Midland County adopts new policy for “obscene” books, but it might not do what officials claim it will
At their regular meeting this week, Midland County commissioners tried to answer a question that has ignited fiery debates, legislation and lawsuits: what makes a book obscene?
Midland County commissioners tried to nail down their definition of obscene with a new library policy approved on Monday. The new policy directs staff to move books considered offensive from the children’s section to the adult section at local libraries.
While some officials believe the new policy is a step forward, others warned commissioners that the policy may do little to nothing at all.
Commissioner Dianne Anderson, who has spearheaded recent efforts to reform Midland County libraries, brought the proposal forward. She said, “We need to do the right thing. We need to get these filthy books out of our children’s section.”
The new policy applies the Texas Penal Code’s definitions of “obscene” and “harmful material” to books found at local libraries. The specific section of the penal code referenced in the policy deals with public indecency.
With the adoption of the state’s definitions, any book in Midland libraries detailing “sexual intercourse” or topics that indulge in a “prurient interest in sex” should be considered obscene.
“It is not difficult to see which books are vulgar, obscene, have sexual connotations and are just wrong for our children, for our minors to be exposed to,” Anderson said on Monday. “We’re not asking for them to be banned, we're asking for them to be removed from the children's section.”
The county’s decision is part of an ongoing effort in recent years across Texas to crack down on books focusing on sex, LGBTQ themes and race. In recent years, a state lawmaker called for an investigation into 850 titles that could “make students feel discomfort” and just this year lawmakers approved a bill banning “sexually-explicit” books allowed in school libraries.
In Midland, locals began their effort to cull local libraries earlier this year. In the spring, residents turned out to voice concerns to county commissioners about books found in public libraries — pushing officials to launch a process to reevaluate library policies.
In June, Marfa Public Radio obtained a list of books that library patrons had requested to be removed or recategorized. At that time, 38 titles had been flagged for library staff to review — the majority of which were shelved in the young adult section, which contains books considered appropriate for 13 to 17 year olds.
Books that made the list included: “Gender Queer”, “Call Me By Your Name”, “Sex: An Uncensored Guide to Your Body, Sex, and Safety” and “Perks of Being a Wallflower.”
During Monday’s meeting, Midland County Judge Terry Johnson defended the county’s efforts.
“I don’t think we’re here trying to ban a book,” he said. “You can have them in your library just put them over where only the adults can look at them.”
However, Midland County Library Director Debbie Garza pointed out the new standard the commissioners were adopting was not as cut and dry as they believed. “By the definition of the Texas Penal Code,” she said, “we don’t have obscene books in the children’s section. I don’t believe we even have obscene books in the library.”

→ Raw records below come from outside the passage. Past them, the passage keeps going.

Calculated properties

We ran HSE03 on a (100)-oriented surface of RhCs$_2$F$_4$Cl$_2$ in #139 (slab thickness = 6.9 Å) and found that its ionisation energy is 7.42 eV.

DFT results

reaction Co(acac)3* → Co(CH3C(O)CHC(CH2)O)(acac)2* + H* on Al/Co-terminated CoAl(110), acac: acetylacetonate by rev-vdW-DF2 => r(C···H) of the scissile bond in the transition structure 1.35 angstrom, modulus of the imaginary harmonic frequency of the transition structure on a rigid slab 471 cm⁻¹, Bader charge on the adsorbate in the transition state (net) -2.05 e, ΔZPE‡ (forward) -0.12 eV
ruthenium substituted for one aluminum atom 2.7 Å beneath the aluminum-terminated (110) surface of gamma TiAl, (hkl) based on the 4-atom cell by RPBE on rescaled rev-vdW-DF2 geometries (remark: the same calculation in rev-vdW-DF2 missed its lab check on pure metals) => reaction energy ΔE for host + Ru(s) → Ru-substituted host + Al(s) -0.19 eV, E_segr from a like site at 5.5 Å depth to this site (negative if exothermic) 0.00 eV
anion dissociation (HfH2F⁻ → HfH2 + F⁻, gas phase) by ωB97M-V//ωB97X-D3(BJ) (remark: not checked against measurements; spin-contaminated) => D(0 K) 4.31 eV
the gas-phase dissociative electron attachment e⁻ + GeCl2Br → GeClBr⁻ + Cl by ωB97M-V//ωB97X-D3(BJ) (remark: not checked against measurements) => thermodynamic energy threshold E_thr at 0 K 0.43 eV
vacancy-compensated Ba-doped Pca2₁ ZrO2, Ba on 3.12% of cation sites and vacancies on 1.56% of O sites, (001) film, -2% biaxial strain, Zr31BaO63 SQS cell, single domain, axis 1 = long axis, axis 3 ∥ P (fluorite reference) by DFT-PBEsol (remark: not checked against measurements) => elastic constant C11 404 GPa, elastic constant C22 341 GPa, elastic constant C33 365 GPa, elastic constant C23 130 GPa, elastic constant C13 128 GPa, elastic constant C12 177 GPa
cyclo[C(CH2CH3)(SiI2)CHCHCHCH] adsorbed on Si-terminated NiSi2(111) by RPBE//rev-vdW-DF2 (remark: the same calculation in rev-vdW-DF2 missed its lab check) => E_form using CH4, SiH4, HI and H2 gases as references 7.25 eV
(2×2)-O_fcc/Ir(111) at θ_O = 0.25, O atom (bonded to 3 Ir of the surface) of adsorbed atomic O, surface coverage 0.98 nm⁻² by PBEsol ΔSCF on r²SCAN+rVV10 geometries (remark: not checked against measurements) => O 1s chemical shift from oxygen bonded to 2 H in the free H2O molecule, vacuum-referenced by adding the adsorbate-free surface's work function -3.73 eV
TiO2 in the rutile structure with Al on 2 of the Ti sites and 1 O site left vacant in 8 formula units, most stable candidate in the search, 0% biaxially strained (001) layer with Cm symmetry, rutile prototype axes with b ≥ a, monodomain at 0 K with no strain relaxation by DFT-PBEsol (remark: the same calculation in r2SCAN+rVV10 missed its lab check; undoped rutile TiO2 comes out much too soft) => static relative permittivity εr (lowest principal value) 28.2, principal static dielectric constant ε2 (ε1 ≤ ε2 ≤ ε3) 29.4, largest eigenvalue of the static dielectric tensor 78.4
gas-phase oxidative addition Ru(Me-amd)2(CO) + HCl → RuH(Me-amd)2Cl(CO), Me-amd: N,N'-dimethylacetamidinate by ωB97M-V//ωB97X-D3(BJ) => Eckart tunneling coefficient of the highest-lying transition state at 100 °C 1, Eckart tunneling coefficient of the highest-lying transition state at 200 °C 1, Eckart tunneling coefficient of the highest-lying transition state at 300 °C 1, Eckart tunneling coefficient of the highest-lying transition state at 400 °C 1
bare molybdenum(110), reaction [C5H7O2]* + Mo(NMe2)4 → NMe2* + [C5H7O2]Mo(NMe2)3* (Mo(NMe2)4 = tetrakis(dimethylamido)molybdenum) at a full inhibitor layer of acetylacetone (enol) (bound by Hacac → C5H7O2* + ½ H2; 3.3 per nm²), less one molecule per cell,, surface cell area 1.54 nm² by r²SCAN+rVV10 (remark: an unconfirmed saddle; the reference layer relaxed to a lower form) => transition-state Bader charge of the reacting O atom -1.21 e, transition-state Bader charge of the reacting N atom -1.17 e
amorphous In-Ga-Zn oxide (In:Ga:Zn = 1:1:4), O atom (bonded to 2 Ga and 1 Zn; 2.85 Å from the defect) at interstitial H (charge -1; as a hydroxyl; nearest metals Zn at 2.4 Å, Zn at 2.6 Å, Zn at 2.6 Å, Ga at 2.7 Å and In at 2.7 Å) by LAK on r²SCAN geometries (remark: such values missed their lab check; a learned potential made the glass; the structure isn't a minimum in HSE06; it may ionize in a larger cell; metals trap two of the electrons, and in HSE06 such forms are almost never as stable as charge +1) => NQCC C_Q for ¹⁷O 4.13 MHz
amorphous In-Ga-Zn oxide (In:Ga:Zn = 2:3:1), O atom (bonded to 4 In; 2.94 Å from the defect) at an O vacancy (charge 0; the missing O was bonded to 2 In, 1 Ga and 1 Zn; nearest metals Ga at 1.6 Å, In at 1.7 Å, Zn at 2.1 Å, In at 2.5 Å and In at 3.5 Å) by HSE06 on r²SCAN geometries (remark: such values missed their lab check; a learned potential made the glass) => NQCC C_Q for ¹⁷O -2.38 MHz
HfSiO4 (I41/amd), P on Si's site next to interstitial H, charge 0, Cs symmetry, local vibrational mode: the highest of 6, mainly a stretch of P-H by DFT-r2SCAN (remark: rough, as the stretch pulls hard on its neighbours) => harmonic frequency 2618 cm⁻¹, wavenumber ν̃ in the harmonic approximation for ²H on the defect's H site 1874 cm⁻¹
c-Si, Re at an interstitial site (Re_i), lowest-energy structure taken separately for each charge by DFT-r2SCAN => relaxation volume of the defect with charge -1, electron chemical potential at the VBM -2.0 Å^3, V_rel (q = -1, EF = CBM) 0.9 Å^3, change in formation energy per unit tensile biaxial strain in the (001) plane for charge state -1 with the Fermi level at the valence band maximum 15 meV/%, dE_f/dε (uniaxial stress ∥ [110], tensile ε > 0, q = -1, EF = E_VBM) 7 meV/%
phenol adsorbed on Ru(0001), with a full layer of H in fcc hollows, adsorbed as the whole molecule, 0.99 per square nanometre by vdW-DF2 (remark: not checked against measurements) => Ead (negative values indicate attraction to the surface) -0.52 eV
reaction Sc(cyclo[CCHCHCHCH])* → Sc* + cyclo[CCHCHCHCH]* on Al/Sc-terminated Al3Sc(111) precovered with 10.3 N per nm², supercell area of 1.16 nm² by rev-vdW-DF2 (remark: this method missed its lab check on clean surfaces' barriers; the surface itself rearranges; the layer rearranges into a higher form than its reference, and a lower one may exist; the barrier may be far too high, as the path may not begin at the reactant's lowest pose; the saddle has no imaginary mode on a rigid slab; may include a further rebuilding of the surface) => transition-state energy relative to the adsorbed reactant 1.25 eV
BN (F-43m), slip by 1/2[1-10] on the (111) plane, shuffle set, p = 2×10²⁰ cm⁻³ by LDA on r²SCAN geometries (remark: not checked against measurements) => unstable stacking-fault energy, relaxed only along the normal 7315 mJ/m²
the reaction Ta(CH3)2NCl2* → Ta(CH3)NCl2* + CH3* on N-terminated ε-TaN(10-11) by optB88-vdW//rev-vdW-DF2 (remark: the same calculation in rev-vdW-DF2 missed its lab check) => transition-state energy relative to the adsorbed reactant 0.35 eV
the aqueous cleavage of the In-O bond of In(OH)2(H2O)-OZn(OH)(H2O)2 (a cluster model of an oxide of In, Ga, Zn or Sn, such as IGZO or ITO) by HF2⁻, 3 further explicit waters, etchant at 1 mol/L, a path on which the metal first binds the new group by ωB97M-V/SMD//B3LYP-D4 (remark: this method missed its lab check; the metal has fewer neighbors than in many solids, so may react far more easily than its film; the metal may hold too few waters; ωB97M-V's barriers on metals are below measured ones; forms with a further bridge, which can be much lower, were left out) => effective activation Gibbs energy at 25 °C (maximum rise above the lowest preceding minimum, reactants included) 34.9 kJ/mol, log10 of the reaction rate per bond in 1/s from the Eyring equation at 25 °C with 1 M etchant 6.7
CaNiN (P42/mmc) by DFT-r2SCAN (remark: not checked against measurements) => SF,open/SF,total 100 %
the aqueous cleavage of the Si-Ge bond of SiH(GeH3)(OH)-GeH3 (a cluster model of SiGe) by water, 3 further explicit waters, in pure water, direct path with no adduct by ωB97M-V/C-PCM//B3LYP-D4 (remark: this method missed its lab check; in ωB97M-V/SMD it lies below a neighboring minimum, so is no barrier from that side) => Gibbs free energy of the second transition state (H transfer) relative to the separated reactants at 25 °C 60.7 kJ/mol
the gas-phase ion-pair formation e⁻ + MgCl(NCO) → MgCl⁺ + NCO⁻ + e⁻ by B2GP-PLYP-D3(BJ)//ωB97X-D3(BJ) (remark: not checked against measurements) => thermodynamic energy threshold E_thr at 0 K 8.96 eV
zinc-blende GaAs (F-43m), As on Ga's site, charge 0, atom: As with 4 As at 2.57 to 2.61 Å, part of the defect by HSE06 ΔSCF on r²SCAN geometries (remark: such values missed their lab check; one k-point can split like atoms by about 0.3 eV) => EB(As 3d) − EB(As 3d, perfect crystal) 0.83 eV
the reaction TaCl5(g) + 9/2 SiH4(g) → TaSi2(s) + 5/2 SiCl2(g) + 9 H2(g) by r²SCAN+rVV10//rev-vdW-DF2 (remark: this method missed its lab check, putting depositions too far uphill) => reaction energy from total electronic energies 2.57 eV, free energy of reaction, ΔGr, at 200 °C and a partial pressure of 1 bar for each gas -1.20 eV, free energy of reaction, ΔGr, at 300 °C and a partial pressure of 1 bar for each gas -1.91 eV, free energy of reaction, ΔGr, at 400 °C and a partial pressure of 1 bar for each gas -2.63 eV
bare RuAl(110), surface Ru atom (bonded to 6 Al and 4 Ru, and to O of the adsorbate; 0.1 Å above the adsorbate-free surface's top heavy atom; one of 4 alike) beside intact adsorbed RuO4, coverage 1.00 per nm² by r²SCAN ΔSCF on r²SCAN+rVV10 geometries (remark: its lab check passed, but had no case like this; partly dissociated, with a bond stretched by over 18%; at best metastable, as a reacted form is lower) => Ru 3d5/2 core-level shift with respect to the substrate line 0.28 eV, Ru 3d5/2 core-level shift excluding final-state screening, relative to the same line of the substrate 0.42 eV, Ru 3d5/2 XPS shift due to final-state effects, measured from the substrate's own peak -0.14 eV
beta-Si3N4, C–H complex (C_N–H_i), charge -1, spin 1/2, on the N site with 3 Si at a mean 1.74 Å, about Cs symmetry, nucleus: C with 1 H at 1.11 Å and 3 Si at 1.82 Å, part of the defect, 3.66 Å from the atom with the most spin by PBEsol on HSE06 geometries (remark: this charge is never the stable one) => ¹³C isotropic hyperfine parameter a_iso -0.10 MHz, b(¹³C) (where A∥ = a + 2b) 0.41 MHz, spin density integrated over the atom's Voronoi cell 0.020 electrons
non-crystalline Ga-Zn oxide of metal composition Ga:Zn = 1:2, Zn atom (bonded to 4 O at 1.88 to 2.01 Å), defect-free, melt-quenched sample 1 by HSE06 on r²SCAN geometries (remark: such values missed their lab check; a learned potential made the glass) => ⁶⁷Zn quadrupolar coupling constant C_Q -22.4 MHz
short-circuited TiN(110)/Hf0.5Zr0.5O2(001)/TiN(110) capacitor with a ferroelectric Pca2_1 film, tFE = 8 cation layers, ordered cations, B1-TiN strained to the FE lattice, abrupt monodomain model, P vs. cubic fluorite by TASK on r²SCAN+rVV10 geometries (remark: the same calculation in HSE06 missed its lab check) => electron injection barrier at the electrode from which the polarization points away 2.10 eV, electron Schottky barrier height with polarization pointing toward the interface 0.91 eV, Φp (P pointing away from the interface) 3.20 eV, EF − EV at the interface that the polarisation points towards 4.40 eV
2H-MoS2 (P63/mmc) containing 2.3×10²¹ cm⁻³ substitutional As_S defects (6.25% of S sites), layered bulk, neutral dopants in a periodic supercell, undoped r2SCAN+rVV10 lattice parameters, without SOC by TASK on r²SCAN+rVV10 geometries (remark: the same calculation in HSE06 missed its lab check; the band edge that is followed isn't the host's outermost in this method) => calculated change in Eg on adding as many holes to the undoped host in jellium 0.017 eV
the aqueous conversion of [MoO2(C3H5O3)(OH)(H2O)] (distorted octahedral, singlet, ligand bound by 1 alcohol O and 1 carboxyl O, protonated at carboxyl O) to [MoO(C3H4O3)(OH)2(H2O)] (octahedral, singlet, ligand bound by 1 alcohol O and 1 carboxyl O), balanced by liquid water; ligand, in any protonation state: L-lactate by LC-ωPBE-D3(BJ)/SMD//B3LYP-D4 with no outer waters (remark: not checked against measurements) => standard Gibbs energy change at 25 °C 12.0 kJ/mol
adsorbed N atoms on the Si-terminated RhSi(011) facet, MnP prototype, axis order b < a < c, supercell area of 1.58 nm² by r²SCAN+rVV10//rev-vdW-DF2 (remark: not checked against measurements; the surface itself rearranges; at best metastable in rev-vdW-DF2; may be too high, as it was run without spin) => E_f per adsorbate at 13.9 nm⁻² (average, referenced to N2(g)) 0.67 eV
isolated neutral N–Cd diatomic system, lowest electronic state found, positive when Cd carries the partial positive charge by scalar-relativistic r²SCAN => dipole moment at a separation of 1.6 Å 3.57 D, dipole moment at a separation of 1.8 Å 0.82 D, dipole moment at a separation of 2 Å 1.08 D, dipole moment at a separation of 2.2 Å 1.19 D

Even though the definitions adopted by the commissioners outline what material should be considered obscene or harmful to children, they also have huge caveats.
The penal code’s definition of obscene states that for any material — books or otherwise — to be considered criminally obscene, it must as a whole “lack serious literary, artistic, political, and scientific value.”
Similarly, the criminal standard for material harmful to children says a work only qualifies as such, if it “is utterly without redeeming social value for minors.”
Garza said, “[The law] speaks to the work as a whole, the entire work, not just sections of the work, not just one panel or one illustration or a phrase or a word.”
Midland County Attorney Russell Malm backed up Garza’s assertion to the commissioners. He explained, “You can’t just look at one section and go ‘I find this incredibly offensive, I think this is obscene.”
He also noted that if there were any books that met the state’s standard for being obscene or harmful to children — it would be a crime. “No librarian in Midland County or anywhere in Texas has ever been able to put books in the library that violate those two sections [of the penal code],” Malm said.
The county officials still seemed confused on the matter as they moved to vote on the obscenity policy. Two commissioners abstained from voting and one voted against the policy, but it still passed with Judge Johnson and Commissioner Anderson voting in favor of it.
However, it is unclear what, if any, effect the new policy will have on library operations.